### [EXERCISE]
Reproduce the entries below exactly, but only from the line containing "L12 TiRh3, Ti-site" to the line containing "monoclinic Hf2Ti3Si4 (P21/c)", inclusive.

### [PROVIDED RECORDS]
- silicon, C_i-C_i, charge -1, spin 1/2, about Cs symmetry, nucleus: Si with 2 C at 1.78 to 1.86 Å and 3 Si at 2.32 to 2.48 Å, 1.86 Å from the atom with the most spin, mean of 2 alike: DD-PBE0 on HSE06 geometries Voronoi atomic spin population ρ 0.016 electrons
- 4H-SiC in P63mc, N on C's site next to P on C's site, 4H polytype, charge +1, spin 1/2, on the hexagonal site of C and the hexagonal site of C, about C1 symmetry, nucleus: Si with 2 C at 1.85 Å, 1 N at 1.88 Å and 1 P at 2.20 Å, with the most spin: DD-PBE0 on HSE06 geometries (remark: sensitive to the k-mesh) Voronoi atomic spin population ρ 0.219 electrons
- C in Fd-3m, F on C's site, charge -2, spin 1/2, about Cs symmetry, nucleus: F with 1 C at 1.31 Å, part of the defect, 1.97 Å from the atom with the most spin: HSE06 Voronoi atomic spin population ρ 0.067 electrons, l = 0 projected spin population in the atom's PAW sphere 0.001 electrons, atomic p spin population ρp (PAW sphere) 0.051 electrons
- monoclinic hafnia, Cr_Hf, charge +2, spin 1, about C1 symmetry, nucleus: Cr with 6 O at 1.65 to 2.18 Å, part of the defect and with the most spin: DD-PBE0 on HSE06 geometries (remark: a lower, rearranged state exists) Voronoi atomic spin population ρ 1.149 electrons
- zincblende Si0.5Ge0.5 in F-43m, No. 216, Si_i, an ordered alloy, charge +1, spin 1/2, about C1 symmetry, nucleus: Si with 4 Ge at 2.39 to 2.41 Å, 3.29 Å from the atom with the most spin: HSE06 (remark: this charge is never the stable one; sensitive to the k-mesh) Voronoi atomic spin population ρ 0.011 electrons, l = 0 projected spin population in the atom's PAW sphere 0.002 electrons, atomic p spin population ρp (PAW sphere) -0.001 electrons, Nd↑ − Nd↓ in the atom's PAW sphere 0.001 electrons
- β-silicon nitride, Fe_Si, charge -1, spin 5/2, about Cs symmetry, nucleus: Si with 4 N at 1.69 to 1.75 Å, 3.11 Å from the atom with the most spin, mean of 2 alike: HSE06 Voronoi atomic spin population ρ 0.015 electrons, l = 0 projected spin population in the atom's PAW sphere 0.001 electrons, atomic p spin population ρp (PAW sphere) 0.004 electrons, Nd↑ − Nd↓ in the atom's PAW sphere 0.006 electrons
- α-quartz SiO2 in P3221, As on Si's site next to F on O's site, charge +1, spin 1/2, about C1 symmetry, nucleus: F with 1 Si at 1.58 Å, part of the defect, 2.97 Å from the atom with the most spin: r2SCAN on HSE06 geometries (remark: this charge is never the stable one) Voronoi atomic spin population ρ 0.001 electrons
- hafnon (hafnium silicate), V_Hf, charge -1, spin 1/2, about C1 symmetry, nucleus: Si with 4 O at 1.61 to 1.69 Å, 1.69 Å from the atom with the most spin: DD-PBE0 on HSE06 geometries (remark: this charge is never the stable one) Voronoi atomic spin population ρ -0.004 electrons
- wurtzite AlN in P63mc, B on Al's site, charge +1, spin 1/2, about Cs symmetry, nucleus: Al with 4 N at 1.86 to 1.88 Å, 1.88 Å from the atom with the most spin, mean of 2 alike: r2SCAN on HSE06 geometries Voronoi atomic spin population ρ -0.002 electrons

Cs2MnSnTe4 in Fddd | r2SCAN+rVV10 | bulk modulus K: 14 GPa
AgIn3Sb2Te2 in P-4m2, tetragonal | r2SCAN with independent particles and HSE06's gap, where absorption reaches 1 per μm | absorption onset (α = 1 μm⁻¹): 0.70 eV
thortveitite (scandium disilicate), gap: HSE06, wavelength: 589, thickness: 500 | r2SCAN with independent particles and HSE06's gap, at 589 nm | sub-direct-gap refractive index n(589 nm): 1.776 | birefringence at 589 nm (if below the direct band gap): 0.062
zinc-blende CoO in F-43m | r2SCAN+U+rVV10 | calculated density: 5.30 g cm⁻³ | ΔE vs. competing phases: 28 meV per atom [experiment: CoO (rock salt, Fm-3m): density 6.438 g/cm³ (299 K, X-ray density)]
Mn2Co3Al in Cmmm, orthorhombic, temperature: 600 | Boltzmann equation in PET-OMat, on a structure that the potential relaxed and DFT didn't (remark: without scattering by electrons or spins; metallic, and in good metals electrons carry most of the heat; the lattice part leaves out scattering by electrons, so may be too high) | average κL at 600 K (MLIP, BTE): 10.77 W m-1 K-1 | lattice thermal conductivity (LTC) along the highest-LTC direction, MLFF-based BTE, 600 K: 12.60 W m-1 K-1 | smallest eigenvalue of κ_lat (ML potential, phonon BTE, T = 600 K): 8.14 W m-1 K-1 | ratio of maximum to minimum directional lattice thermal conductivity at 600 K from the Boltzmann transport equation with a machine learning interatomic potential: 1.55 | MLIP-BTE average κ_lat at 600 K with no isotope scattering: 10.77 W m-1 K-1 | κph(600 K) along a from Boltzmann transport with a machine-learned force field: 11.57 W m-1 K-1
Be2Sn2AsP3 in C2, monoclinic, temperature: 300 | Boltzmann equation in PET-MAD, on a structure that the potential relaxed and DFT didn't | average κL at 300 K (MLIP, BTE): 25.45 W m-1 K-1 | lattice thermal conductivity (LTC) along the highest-LTC direction, MLFF-based BTE, 300 K: 25.87 W m-1 K-1 | smallest eigenvalue of κ_lat (ML potential, phonon BTE, T = 300 K): 25.18 W m-1 K-1 | ratio of maximum to minimum directional lattice thermal conductivity at 300 K from the Boltzmann transport equation with a machine learning interatomic potential: 1.03 | MLIP-BTE average κ_lat at 300 K with no isotope scattering: 27.82 W m-1 K-1 | mean relative phonon linewidth at 300 K (BTE, machine-learning potential): 0.40 %
SrCaZn in P4/nmm, (104) surface | r2SCAN | electron work function: 2.75 eV
As16S17 in P1 | HSE06 | calculated band gap: 2.53 eV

DFT results

r2SCAN with HSE06 band edges run on BaZnO2 (space group P3_121), missing oxygen atom (remark: further charges may be stable) finished: (2+/+) double donor level above the valence band = 2.01 eV, (2+/+) double donor level below the conduction band = 1.92 eV, (+/0) donor level above the valence band = 2.37 eV, (+/0) donor level below the conduction band = 1.57 eV
hybrid DFT (HSE06) run on alpha-quartz SiO2 (space group P3_221), pair made of interstitial lithium and a substitutional carbon impurity at the oxygen site (remark: the host may rearrange around C_O–Li_i(+3); C_O–Li_i(+3) may not be converged) finished: metastable (3+/2+) triple donor level above the valence band = 1.46 eV, metastable (3+/2+) triple donor level below the conduction band = 6.32 eV
DFT (r2SCAN) run on LaZn3As3 (space group Pnma), La–Zn antisite pair, charge: 0 (remark: ends as another defect, in which an exchanged atom lies far from the site that it was given) finished: total energy change on exchanging the positions of two nearby atoms = 1.73 eV
hybrid DFT (HSE06) run on Nb2Ir2GaSb (space group I-42d), substitutional germanium impurity at the antimony site finished: (0/-) acceptor level above the valence band = 0.00 eV, (0/-) acceptor level below the conduction band = 0.97 eV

r2SCAN+U run on (10-2)-oriented iron pyroborate surface [P-1, #2] finished: γ_surf = 0.44 J/m2
r2SCAN+rVV10 run on SrSbSe3 [P2_12_12_1, #19] finished: modulus of rigidity (G) = 18 GPa, E-modulus = 47 GPa
DFT-r2SCAN run on (211)-oriented Cu3Au-type MgPt3 surface finished: γ_surf = 1.86 J/m2
DFT-HSE06 run on BaPbBi4Nb4O18 [Amm2, #38] finished: volumetric mass density = 7.59 g cm⁻³, energy relative to the most stable decomposition products = 5 meV/atom
r2SCAN0 run on SrNiZr7O16 [P1, #1] finished: calculated smallest direct gap = 5.97 eV, volumetric mass density = 5.54 g cm⁻³, energy relative to the most stable decomposition products = 80 meV/atom
DFT-r2SCAN run on Fe4GaAl3 [Pmmm] finished: bulk modulus B = 141 GPa
DFT-r2SCAN run on SrCoSi [P4/nmm, #129], no spin finished: cell volume per atom = 22.8 Å³/atom
the study of a defect in HSE06 (with r2SCAN's lattice and size correction) run on thortveitite-type indium disilicate, Zn interstitial (Zn(i)) finished: depth of the defect donor level from the conduction band edge (HSE06 hybrid functional) = 0.74 eV, HSE06 depth of the defect's deepest level from the nearer band edge = 0.74 eV
DFT-PBEsol run on Y3SiN2 [P63/mmc] finished: modulus of rigidity (G) = 84 GPa, E-modulus = 208 GPa
DFT-r2SCAN run on Eu3HgO [Pm-3m, #221] finished: magnetization M = 4.48 μB/atom
DFT-r2SCAN run on Fe3Ir [P63/mmc] finished: average energy of a set of vacancies = 2.01 eV
RPBE run on (0001)-oriented CaPtCu4 surface [P-6m2, #187], slab: large finished: E_ads(O) from RPBE = 0.105 eV
the study of a defect (r2SCAN, along one configuration coordinate) run on Cu6Zn3Sn3Se4S8 [Cm, #8], substitutional Ti on the Cu site (Ti(Cu)) finished: FWHM of the defect emission band at 300 K = 0.23 eV, Huang–Rhys parameter S of the defect center = 6.0
RPBE run on Th4Si3S [I4/mmm, #139] finished: E_ads(N) from RPBE = -1.19 eV
DFT-r2SCAN run on Y9In3O2 [P-3m1, #164] finished: cell volume per atom = 24.0 Å³/atom
r2SCAN+rVV10 run on (021)-oriented SmBiO4 surface [C2/c, #15] (remark: 4f levels left out) finished: χ (semilocal DFT) = 5.27 eV, semilocal ionisation potential IP = E_vac − E_V = 6.50 eV
DFT-HSE06 run on Cu16Zn8Sn7WS32 [I-4, #82] finished: calculated VBM–CBM gap = 1.06 eV
DFT-r2SCAN run on γ-zinc phosphate finished: cell volume per atom = 12.3 Å³/atom; vs expt.: Zn3(PO4)2 (C2/c): volume 12.80 Å³/atom (diffraction)
r2SCAN+rVV10 run on (100)-oriented Y5Ir2Te2 surface [Cmce, #64] finished: work function Φ = 3.89 eV
r2SCAN+rVV10 run on (0001)-oriented 1T-zirconium disulfide surface finished: valence band maximum below the vacuum level = 6.77 eV; vs expt.: ZrS2 (P-3m1): ionisation energy 6.9 eV (single crystal, (001) face, photoemission threshold)
r2SCAN0 run on Ca16Zr15SnO48 [P-1, #2] finished: magnetization M = 0.00 μB/atom
DFT-HSE06 run on Bi2MgO4 [C2/m, #12] finished: calculated smallest direct gap = 3.74 eV, calculated fundamental gap including spin–orbit effects = 3.15 eV
r2SCAN+rVV10 run on (201)-oriented TiGa15Bi8P8 surface [C2, #5] finished: γ_surf = 0.72 J/m2
r2SCANh run on BaNb2O6 [Pmc21] finished: calculated smallest direct gap = 4.30 eV, volumetric mass density = 5.55 g cm⁻³; vs expt.: BaNb2O6 (phase not stated): density 5.44 g/cm³; BaNb2O6 (C2221): band gap 3.77 eV (powder, diffuse reflectance)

## KSiBO4 (P31c, trigonal), gap: HSE06, wavelength: 193, thickness: 500
PBE with spin-orbit coupling, by independent particles and with the shift to HSE06's gap, at 193 nm results
SOC-included sub-direct-gap refractive index at 193 nm: 1.73
Δn at 193 nm (with SOC, for hν < direct Eg): 0.001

When InAlB2As4 in R3m is calculated with GGA-PBE, the formation energy is 0.1 eV/atom. We ran r²SCAN+D3(BJ) on SnZnO2 in P4/nmm (remark: doubtful: it includes the strain energy of another functional's geometry) and found that its formation energy is -1.4 eV/atom. When Sn2PI in Pmc21 is calculated with rev-vdW-DF2, the formation energy is -0.1 eV/atom. We ran GGA-PBE on CoRh in P-6m2, #187 and found that its formation energy is 0.0 eV/atom. We ran DFT-LDA on WHfSTe3 in P-3m1, #164 (remark: doubtful: it includes the strain energy of another functional's geometry) and found that its formation energy is -0.6 eV/atom. Measurements on ZnAu (Pm-3m) find a formation enthalpy of -46.1 kJ/mol, or -0.239 eV/atom (298 K). We ran GGA-PBEsol on B2 ZnAu and found that its formation energy is -0.2 eV/atom. We ran vdW-DF-cx on TaV3C4 in Cmmm, #65 (remark: doubtful: it includes the strain energy of another functional's geometry) and found that its formation energy is -0.6 eV/atom. We ran GGA-PBEsol on MgMn2Se3 in Cmcm, #63 (remark: doubtful: it includes the strain energy of another functional's geometry) and found that its formation energy is -0.7 eV/atom. We ran LAK on Sn2BiTaO6 in R-3, #148 and found that its formation energy is -1.9 eV/atom. We ran GGA-PBEsol on Y6ScAlN8 in C2/m and found that its formation energy is -1.7 eV/atom. We ran r2SCAN meta-GGA on monoclinic Nb6C5 in C2/m (remark: doubtful: it includes the strain energy of another functional's geometry) and found that its formation energy is -0.7 eV/atom. We ran GGA-PBEsol on Ba2NbPbO6 in P4/mmm, #123 and found that its formation energy is -2.4 eV/atom.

Task: estimate the r2SCAN result for lanthanum on the silicon site in zinc blende GeSi.
Answer: nearest-neighbour La–Ge distance, charge state +1 2.78 Å, distance of the La atom from the lattice site, charge +1 1.14 Å, nearest-neighbour La–Ge distance, charge state 0 2.80 Å, distance of the La atom from the lattice site, charge 0 1.14 Å, nearest-neighbour La–Ge distance, charge state -1 2.79 Å and distance of the La atom from the lattice site, charge -1 1.15 Å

orthorhombic ZrPtGa2 (Pnma), neutral Pt-on-Zr antisite defect, 32-atom supercell by PBEsol → average DOS within approximately ±0.4 eV of the Fermi level 0.354 states/eV per atom
monoclinic MnB3 (C2/m) by mTASK → average DOS within approximately ±0.4 eV of the Fermi level 0.184 states/eV per atom, spin polarization near EF 7.01 %, maximum atom-resolved spin moment 2.062 μB
Sr2WAgO6 (C2/m) by r²SCAN-L → average DOS within approximately ±0.4 eV of the Fermi level 0.230 states/eV per atom
orthorhombic CrZr2TaC4 (Cmmm), neutral vacancy on the Cr sublattice, 32-atom supercell by HISS → average DOS within approximately ±0.4 eV of the Fermi level 0.139 states/eV per atom, spin polarization near EF 46.64 %, total spin moment ms of the cell 5.984 μB, maximum atom-resolved spin moment 2.752 μB
tetragonal CrMoB (P4/nbm) by HSE06 → average DOS within approximately ±0.4 eV of the Fermi level 0.514 states/eV per atom
tetragonal La2Ir4GeAs3 (P-4m2) by r²SCAN+SOC → average DOS within approximately ±0.4 eV of the Fermi level 0.502 states/eV per atom
MgPdGa (Pnma) by r2SCAN → average DOS within approximately ±0.4 eV of the Fermi level 0.294 states/eV per atom
orthorhombic Cr3GaC (Cmcm), neutral interstitial N, 30-atom supercell by HSE06 → average DOS within approximately ±0.4 eV of the Fermi level 0.254 states/eV per atom, spin polarization near EF -30.48 %, total spin moment ms of the cell 28.98 μB, maximum atom-resolved spin moment 2.051 μB
hexagonal MgZr4InC2 (P-6m2), In-site Zn, 1 out of 4 by HISS → average DOS within approximately ±0.4 eV of the Fermi level 0.404 states/eV per atom
tetragonal La8Si5As (I-4), neutral As-on-Si antisite defect (site 1 of 2), 28-atom supercell by HISS → average DOS within approximately ±0.4 eV of the Fermi level 0.579 states/eV per atom
L12 TiRh3, Ti-site W, 1 out of 8 by PBEsol → average DOS within approximately ±0.4 eV of the Fermi level 0.801 states/eV per atom
orthorhombic VW3N4 (Pmm2) by EV93 → average DOS within approximately ±0.4 eV of the Fermi level 0.526 states/eV per atom
monoclinic Hf2Ti3Si4 (P21/c) by r2SCAN → average DOS within approximately ±0.4 eV of the Fermi level 0.555 states/eV per atom
Sc2InSe (R-3m), Sn substituting for In, 1 in 7 by MS-B86bl → average DOS within approximately ±0.4 eV of the Fermi level 0.449 states/eV per atom
tetragonal Nb8RhCo2Sb4 (I-42m), neutral vacancy on the Sb sublattice, 30-atom supercell by r2SCAN → average DOS within approximately ±0.4 eV of the Fermi level 0.793 states/eV per atom
trigonal PtAuGa2 (P-3m1), Au-site Pd, 1 out of 9 by PBEsol → average DOS within approximately ±0.4 eV of the Fermi level 0.346 states/eV per atom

formula; space group; method; wavenumber of the lowest-lying optical phonon at the Brillouin zone centre (negative if imaginary) [1/cm]; 300 K lattice-scattering resistivity in the basal plane [μΩ cm]; phonon contribution to the c-axis resistivity at 300 K [μΩ cm]; electron-phonon coupling constant λ; 300 K electron mean free path [nm]
Ni5GeSi; P4/mmm; GGA-PBEsol; 144.1; 16.82; 13.49; 0.108; 17.79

### [ANSWER FOR THIS EXERCISE]
L12 TiRh3, Ti-site W, 1 out of 8 by PBEsol → average DOS within approximately ±0.4 eV of the Fermi level 0.801 states/eV per atom
orthorhombic VW3N4 (Pmm2) by EV93 → average DOS within approximately ±0.4 eV of the Fermi level 0.526 states/eV per atom
monoclinic Hf2Ti3Si4 (P21/c) by r2SCAN → average DOS within approximately ±0.4 eV of the Fermi level 0.555 states/eV per atom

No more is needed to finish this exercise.